Rep. Earl Blumenauer, D-Ore., is cosponsoring the bill with fellow Ways and Means Committee member Rep. Jackie Walorsky, R-Ind.

A wide variety of projects would be eligible, including airports, ports, transit, freight and passenger rail, roads, bridges, flood projects, inland and coastal waterway improvements, wastewater and sewage facilities, and broadband infrastructure.

The bill also would establish a new federal infrastructure tax credit to encourage public-private partnerships.

The legislation would leverage $8 billion in federal investment into $226 billion worth of bond authority over the next 10 years or up to $56 billion over 10 years in tax credits, according an estimate by the nonpartisan congressional Joint Committee on Taxation.

The Senate version of the bill (S.146) was reintroduced in January by Sens. John Hoeven, R-N.D., and Ron Wyden, D-Ore., after languishing in the two previous Congresses dating back to May 2015.

House Democrats have tentatively scheduled floor time in late spring for consideration of major infrastructure legislation that two key committees will formulate in the coming weeks, Blumenauer told reporters at a briefing Tuesday.

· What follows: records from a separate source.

First-principles data

compound & system & method & remark & result \\
\hline
amorphous indium gallium zinc oxide with an atomic ratio of In:Ga:Zn = 10:1:1 & In atom (bonded to 6 O; 2.75 Å from the defect) at interstitial H (charge +1; as a hydroxyl; nearest metals In at 2.5 Å, In at 2.7 Å, Ga at 2.7 Å, In at 2.8 Å and In at 2.9 Å) & LAK on r2SCAN geometries & such values missed their lab check, which had only other elements; a learned potential made the glass; includes a lasting rearrangement of the glass & nuclear quadrupole interaction constant C_Q(¹¹⁵In) 185 MHz \\
low-density amorphous structure of InGaZnO$_4$ at 5.53 grams per cubic centimetre & In atom (bonded to 5 O; 3.95 Å from the defect) at an O vacancy (charge +2; the missing O was bonded to 1 In, 1 Ga and 1 Zn; nearest metals Ga at 1.8 Å, Zn at 1.8 Å, In at 2.2 Å, Zn at 2.8 Å and Zn at 3.3 Å) & LAK on r2SCAN geometries & such values missed their lab check, which had only other elements; a learned potential made the glass; the sign means little, as η is near 1 & nuclear quadrupole interaction constant C_Q(¹¹⁵In) 263 MHz \\
a-InZnO (In:Zn = 1:1) & In atom (bonded to 6 O; to 5 O without the defect; 2.04 Å from the defect) at an O vacancy holding one H (charge +1; as H on metal; the missing O was bonded to 3 In and 1 Zn; nearest metals In at 2.0 Å, In at 2.3 Å, In at 2.5 Å, Zn at 2.6 Å and Zn at 2.6 Å) & LAK on r2SCAN geometries & such values missed their lab check, which had only other elements; a learned potential made the glass & nuclear quadrupole interaction constant C_Q(¹¹⁵In) -153 MHz \\
amorphous indium gallium zinc oxide with an atomic ratio of In:Ga:Zn = 3:1:1 & In atom (bonded to 5 O at 2.03 to 2.38 Å), defect-free, quenched sample 1 & r2SCAN with semicore states & such values missed their lab check, which had only other elements; a learned potential made the glass; the sign means little, as η is near 1 & nuclear quadrupole interaction constant C_Q(¹¹⁵In) 118 MHz \\
amorphous indium gallium zinc oxide with an atomic ratio of In:Ga:Zn = 1:3:2 & In atom (neighbours O at 2.08, 2.12, 2.13, 2.16 and 2.28 Å; nearest metal Ga at 3.09 Å; 2.58 Å from the defect) at interstitial H (charge +1; as a hydroxyl; nearest metals Ga at 2.4 Å, Zn at 2.6 Å, In at 2.6 Å, Ga at 2.7 Å and Zn at 2.9 Å) & LAK on r2SCAN geometries & such values missed their lab check, which had only other elements; a learned potential made the glass & nuclear quadrupole interaction constant C_Q(¹¹⁵In) 290 MHz; asymmetry parameter η of the electric field gradient tensor 0.11 \\
amorphous In-Ga-Zn oxide (In:Ga:Zn = 2:1:2) & In atom (bonded to 6 O; 3.33 Å from the defect) at interstitial H (charge -1; as a hydroxyl; nearest metals Ga at 2.3 Å, In at 2.4 Å, In at 2.6 Å, Zn at 2.7 Å and In at 2.9 Å) & LAK on r2SCAN geometries & such values missed their lab check, which had only other elements; a learned potential made the glass; metals trap two of the electrons, and in HSE06 such forms are almost never as stable as charge +1; the sign means little, as η is near 1 & nuclear quadrupole interaction constant C_Q(¹¹⁵In) -150 MHz \\
amorphous indium gallium zinc oxide with an atomic ratio of In:Ga:Zn = 4:2:3 & In atom (bonded to 6 O; 3.63 Å from the defect) at interstitial H (charge -1; as H on metal; nearest metals Ga at 1.8 Å, In at 1.8 Å, Zn at 2.5 Å, In at 2.8 Å and Ga at 2.8 Å) & HSE06 on r2SCAN geometries & such values missed their lab check, which had only other elements; a learned potential made the glass; usually not the lowest form at this charge & nuclear quadrupole interaction constant C_Q(¹¹⁵In) -109 MHz \\
a-InGaO (In:Ga = 1:1) & In atom (bonded to 6 O; 2.80 Å from the defect) at an O vacancy holding one H (charge -1; as H on metal; the missing O was bonded to 3 In and 1 Ga; nearest metals Ga at 1.7 Å, In at 1.8 Å, In at 2.5 Å, Ga at 3.6 Å and Ga at 3.7 Å) & LAK on r2SCAN geometries & such values missed their lab check, which had only other elements; a learned potential made the glass; metals trap two of the electrons, and in HSE06 such forms are almost never as stable as charge +1 & nuclear quadrupole interaction constant C_Q(¹¹⁵In) -176 MHz \\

Blumenauer, who held the briefing prior to announcing his sponsorship of the Move America Act, said Democrats are not sponsoring a large number of infrastructure bills that will compete with each other and prefer to achieve their goals in a more consolidated way.

The Ways and Means Committee has jurisdiction over tax policy, which also includes authorization for PABs and advance refundings.

The other major committee involved is the Transportation and Infrastructure Committee which has jurisdiction over transportation fees such as the federal gasoline tax, the passenger facility fee charged by airports and the Harbor Maintenance Trust Fund.

Blumenauer said Democrats are unlikely at add “unnecessary complexity” to any infrastructure pay-fors by trying to roll back parts of the 2017 Tax Cuts and Jobs Act enacted by Republicans because House Democrats want the legislation to be bipartisan.

“I think there’s an opportunity for us to reach at least some sort of a consensus and with the president staking out the $1 trillion or $2 trillion number can give cover to some people," he said. "And if this starts moving, we will add definition to the administration’s position which has been hard to pin down.”

He also downplayed the possible role of P3s in the larger infrastructure legislation. “There is a role for public private partnerships, but the evidence is that’s only 2% or 3% of the projects,” Blumenauer said, noting that they don’t usually work in rural or small town areas.

He hopes the lawmakers also look at creating a national infrastructure bank. “And we ought to be open to creative ideas from people on both sides of the aisle, and most importantly, from the public,” he said.

Blumenauer said he remains optimistic Congress can enact infrastructure legislation this year. “I’m convinced that this Congress can break this stalemate,” he said.

“We have a little bit of a problem in that we lost six weeks with a sad and unnecessary shutdown that frayed some nerves and made it a little harder for some people to talk and work together,” Blumenauer said.

Local stakeholders such a mayors, contractors, truckers and transit agency offer their perspective need to voice their perspective to local congressmen, he said.

“I think the time frame is the next 100 days," Blumenauer said. "I think that’s the time to move out and have these conversations."